The state Department of Transportation project to repave eight miles of Highway 195 from Colton south to the Idaho state line is now in full swing.
Crews Monday began the first phase, 10 days work through Uniontown. Crews should be wrapping up in the town by May 26.
The second phase of the construction will focus on resurfacing the highway between Colton to Uniontown and from Uniontown to the Idaho/Washington border.
The DOT expects the total project will take two months to complete.
Traffic through Uniontown is down to one lane, with flaggers directing highway traffic 24 hours a day.
An estimated 5,000 vehicles a day use the highway through Uniontown, said Uniontown City Clerk Cheryl Waller.
Many of the 340 residents of Uniontown are having trouble making their way home with all but a few cross streets blocked, according to Waller.
“So far, I’ve had people call here asking, ‘How to get here, how do you get around that?’ said Waller. “You don’t really.”
Five Uniontown stores – the Sage Bakery and four antique shops- have shut down because customers have nowhere to park.
Traffic delays of up to 15 minutes are expected on either side of Uniontown.
Crews are digging down at least two feet to the foundation at Uniontown, because the highway foundation was poorly built and old, said Jeremy Walkup, project manager for Poe Asphalt.
“Old roads aren’t designed to hold what we load on them,” Walkup said.
DOT spokesman Al Gilson of Spokane said the main goal is to stabilize the base of the highway, eliminate the patchwork of pothole fills and prevent more.
Work on the rest of the highway will be a resurfacing, which involves ripping off the top layer of asphalt and replacing it.
Poe Asphalt out of Pullman won the bid for the $2 million total project.

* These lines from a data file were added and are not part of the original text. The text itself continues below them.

GaN(0001) with co-adsorbed H on surrounding sites, reaction SiH2(g) + NH2* → NH(SiH3)* (insertion in a surface bond) at a surface Ga atom, H on three top atoms in four, a neighbouring Ga bears H, 1.05 nm² cell
functional: r2SCAN+rVV10
remark: not checked against measurements; a structure isn't fully relaxed; the surface rearranged as it relaxed
adsorption energy of the reactant before it reacts (negative values mean binding): -4.04 eV
overall reaction energy, from the separated reactants to the product: -3.41 eV

S substituting for Al at the Σ5 (310)[001] symmetric tilt grain boundary in CsCl-type NiAl, substituting for Al 1.3 Å from the boundary plane, one solute atom per 0.78 nm²
functional: r2SCAN meta-GGA
remark: not checked against measurements
bulk-to-segregation-site energy difference for the solute, substitutional in bulk NiAl as reference (negative = exothermic segregation): -1.66 eV

interstitial O in amorphous In-Ga-Zn oxide (In:Ga:Zn = 1:4:1), at a site where it rests at charge 0 as a peroxide ion, with O bonded to Ga at 1.95 Å, Ga at 2.09 Å, and O bonded to Ga at 1.92 Å, Ga at 1.96 Å, Fermi level at the conduction band minimum, against ½O2
functional: r2SCAN meta-GGA
remark: a learned potential made the glass; not checked against measurements, and a related check on crystals missed; one site in one model
E^f (q = 0): 1.19 eV
E^f (q = -2): -1.40 eV

amorphous SiO2 with 4.1 OH per nm², full inhibitor layer of p-toluidine (bound by toluidine + OH* → C7H8N* + H2O), 1.45 nm² cell, 3.4 molecules per nm²
functional: ωB97M-V//r2SCAN+rVV10
remark: r2SCAN+rVV10 missed its lab check on layers' densities and losses; one patch of a glass that a learned potential made; the full layer is unfavourable at 200 °C and 100 Pa; the slab has a lower form; this layer may not form
mean ΔE_rxn per molecule: 0.01 eV
energy change on re-adsorption of the most loosely bound inhibitor molecule: -0.09 eV

NbAs (space group I4_1md, no. 109), freestanding 0.59-nm-thick (001)-oriented thin film, 4 atomic layers, unlike faces with the top one Nb-terminated, with 8.3 F atoms/nm² adsorbed in an ordered layer on the top face, 300 K, current along the more conductive in-plane <100> axis
functional: PBEsol on rescaled r2SCAN geometries
remark: not checked against measurements; functionals differ widely on its moments
width-normalized ballistic conductance at ΔE_F = -0.2 eV: 6.26 G₀/nm
width-normalized ballistic conductance at ΔE_F = -0.1 eV: 6.11 G₀/nm
width-normalized ballistic conductance at ΔE_F = +0.1 eV: 5.32 G₀/nm
width-normalized ballistic conductance at ΔE_F = +0.2 eV: 3.77 G₀/nm

interstitial H at the Σ7 (321)[-111] symmetric tilt grain boundary in CsCl-type RuAl, 1.0 solute atoms per nm²
functional: PBEsol + Landauer transport
remark: the same calculation in r2SCAN missed its lab check on pure metals' clean boundaries; may not be converged
solute-induced increase in specific grain boundary resistance: 0.13 fΩ m²
resistance–area product (RA): 1.20 fΩ m²
mean electron reflection probability: 62.1 %
areal Landauer conductance: 0.5180 ×10¹⁵ S/m²

gas-phase ligand exchange MoO2Cl2 + Al(N(CH3)2)3 → MoO2(N(CH3)2)Cl + Al(N(CH3)2)2Cl
functional: r2SCAN-D4//ωB97X-D3(BJ)
remark: not checked against measurements
relative enthalpy ΔH of the singlet TS in step 1 of 2 at 298 K (separated reactants as zero): -54.4 kJ mol⁻¹

Ga-Zn-O in the amorphous phase (Ga:Zn at. ratio 2:1), O atom (bonded to 2 Ga and 1 Zn at 1.84 to 2.02 Å), defect-free, quenched sample 1
functional: HSE06 on r2SCAN geometries
remark: such values missed their lab check; a learned potential made the glass
¹⁷O quadrupole coupling C_Q (eQV_zz/h): 5.19 MHz

aqueous reaction with reactants H2O and Si(GeH3)(SiH3)2(SiH2OH) and products SiH2(OH)2 and SiH(GeH3)(SiH3)2, undissociated molecules at 1 mol/L in pure water, no explicit solvent
functional: PBE0-D3(BJ)/SMD//B3LYP-D4
remark: checked against only a few measurements
free energy of reaction ΔG_r (T = 25 °C): -81.2 kJ mol⁻¹

single-atom Au adsorbate on free-standing puckered SnSe monolayer
functional: HSE06 hybrid DFT
remark: such sites, shapes and spins missed their lab check
total spin magnetization for charge state -2: 1 Bohr magnetons
nearest-neighbor Au–Sn distance in charge state -2: 2.64 Å
Δz of Au above the outermost atomic plane (q = -2): 1.22 Å
Bader charge of the Au atom in charge state -2: -0.54 e

the gas-phase dissociative electron attachment e⁻ + GeCpMe3 → GeCpMe2⁻ (rearranged) + CH3
functional: B2GP-PLYP-D3(BJ)//ωB97X-D3(BJ)
remark: not checked against measurements
thermodynamic energy threshold E_thr at 0 K: 1.64 eV

pair of neutral Ti and Tc atoms in vacuum, lowest electronic state found
functional: scalar-relativistic r2SCAN
relative energy E_rel of the second-lowest vs. the lowest electronic configuration found at 0.35 Å: 0.46 eV
relative energy E_rel of the second-lowest vs. the lowest electronic configuration found at 0.45 Å: 0.18 eV
relative energy E_rel of the second-lowest vs. the lowest electronic configuration found at 0.6 Å: 0.35 eV
relative energy E_rel of the second-lowest vs. the lowest electronic configuration found at 1.6 Å: 0.90 eV
relative energy E_rel of the second-lowest vs. the lowest electronic configuration found at 1.8 Å: 0.33 eV

fluorinated α-Al2O3(0001), with 15.3 bridging F per nm², recoil ejection of O from the surface, kick along the outward normal to the O atom, which has 4 O-Al bonds to the surface and lies 2.07 Å below the highest atom, 1.37 nm² cell at 0 K, one trajectory after a recoil of 23.24 eV
functional: r2SCAN molecular dynamics
ΔE_pot(t = 3.28 fs): 2.72 eV
ΔE_pot(t = 6.98 fs): 9.02 eV
ΔE_pot(t = 11.73 fs): 12.81 eV
ΔE_pot(t = 19.69 fs): 12.94 eV
ΔE_pot(t = 29.88 fs): 15.12 eV
ΔE_pot(t = 43.42 fs): 18.52 eV

the gas-phase dissociative ionization e⁻ + MoO2HCl → MoO2Cl + H⁺ + 2 e⁻
functional: CCSD(T)//ωB97X-D3(BJ)
remark: not checked against measurements; some of this molecule's thresholds have a large triples correction
thermodynamic energy threshold E_thr at 0 K: 16.58 eV

gas-phase reaction B(OEt)3 → B(OEt)2 + OEt
functional: a collision-limit estimate on r2SCAN-D4//PBE0-D3(BJ)
remark: not checked against measurements
log10 of the upper-bound first-order rate constant (s⁻¹) in the high-pressure limit at 200 °C: -36.5
log10 of the upper-bound first-order rate constant (s⁻¹) in the high-pressure limit at 300 °C: -26.4
log10 of the upper-bound first-order rate constant (s⁻¹) in the high-pressure limit at 400 °C: -19.3

phosphosilicate glass with one P to eight Si (modelled as Si32P4O74), one Ne atom, at one cell's lowest site, centred 2.96 Å from the nearest atom of the undisturbed glass, closest contact Ne to O 2.96 Å
functional: rev-vdW-DF2 on r2SCAN+rVV10 geometries
remark: not checked against measurements; the glass is a bond-switching model
solution energy (relative to the free gas, negative if bound): -0.11 eV

vacant O site near the junction of Si4O5N2 with the (001) surface of Si, 0.3 Å into the amorphous Si4O5N2 from interface 1, total charge 0, reaction: Si-Si + HF → Si-F + H-Si
functional: r2SCAN+rVV10
remark: one path at one site in one model; not checked against measurements
barrier height for the reverse reaction: 2.66 eV

aqueous reaction with reactants H2O2 and Ge(SiH3)3(OSiH3) and products H2O and Ge(SiH3)2(OSiH3)2, undissociated molecules at 1 mol/L in pure water, no explicit solvent
functional: DLPNO-CCSD(T)/CBS//B3LYP-D4 plus ωB97M-V/SMD solvation
remark: checked against only a few measurements
free energy of reaction ΔG_r (T = 25 °C): -445.0 kJ mol⁻¹

Ir_5 cluster adsorbed on W(110), lowest flat-lying form
functional: r2SCAN+rVV10
r_min(Ir-Ir) within the cluster: 2.76 Å
shortest distance to a surface W atom: 2.45 Å
Bader net charge on the supported cluster (positive = electron-deficient): -3.96 e
cluster-projected net spin moment, Hirshfeld scheme: 0.0 Bohr magnetons
cluster/support interaction energy with the isolated cluster kept at its adsorbed geometry (positive for attraction): 30.53 eV

hydroxylated (0001) surface of wurtzite ZnO with 5.6 bridging OH groups per nm², W atom (in F5W; bonded to 5 F, and to 2 O of the surface) of the adsorbed product of the step O-H* + WF6 → O-WF5* + HF, coverage 0.92 per nm²
functional: r2SCAN+rVV10
remark: the slab has an unscreened polarization field; the product may have lower forms
smallest bond length d(W–F): 1.87 Å
distance from W to its farthest bonded F neighbor: 2.08 Å
shortest W–O_surf bond distance: 1.77 Å
d_max(W–O) to the surface: 2.12 Å
vertical offset Δz from the highest non-H atom of the pre-adsorption surface: 1.7 Å

GeSi3 (space group P-4m2, no. 115), B interstitial (B_i), an ordered alloy
functional: HSE06 hybrid DFT
remark: this charge state isn't settled
shortest B–Si bond length, q = -1: 1.98 Å

the gas-phase reaction CH3C(CH3)NH → CH3CNH + CH3
functional: a collision-limit estimate on r2SCAN-D4//PBE0-D3(BJ) with Lindemann falloff
remark: not checked against measurements
log10 of the upper limit to the rate constant in s⁻¹ at 300 °C in 100 Pa of N2: -12.1

amorphous In-Zn oxide (In:Zn = 1:3), O atom (bonded to 4 Zn; 3.64 Å from the defect) at interstitial H (charge -1; as a hydroxyl; nearest metals Zn at 2.2 Å, Zn at 2.4 Å, Zn at 2.4 Å, In at 2.6 Å and Zn at 2.7 Å)
functional: r2SCAN meta-GGA
remark: such values missed their lab check; a learned potential made the glass; it may ionize in a larger cell; metals trap two of the electrons, and in HSE06 such forms are almost never as stable as charge +1; includes a lasting rearrangement of the glass
¹⁷O quadrupole coupling C_Q (eQV_zz/h): -1.78 MHz
asymmetry parameter η of the electric field gradient tensor: 0.81

layered hexagonal (held flat) AlN with Mg on 8.33% of the cation sites and Ti on 8.33% of the cation sites, clamped to the wurtzite phase's (0001) plane at 0% biaxial strain, one quasi-random Al40Mg4Ti4N48 cell
functional: DFT-LDA
remark: not checked against measurements
total energy relative to the wurtzite-structure film: 283.9 meV per formula unit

The DOT is paying for the project from leftover federal stimulus dollars granted to the DOT.
Gilson said the project is standard maintenance made possible because of the boost of stimulus dollars.
Waller said residents driving to and from town still have to wait in the backed up lines of traffic like everyone else.
With most cross streets in Uniontown blocked off, Waller said residents living on the west side of town are now using a long, hilly gravel road, High Street, to get in and out of their neighborhood.
The obscure, hilly route can appear scary at night to those not familiar with the route.
She added the gravel road wasn’t built for heavy traffic and houses along that road are now seeing more dust as the west side of Uniontown drives past.
Despite parking problems, Uniontown Mini-Mart has stayed open for business, largely to serve constructions workers for the highway project and the nearby construction on the city’s lagoons.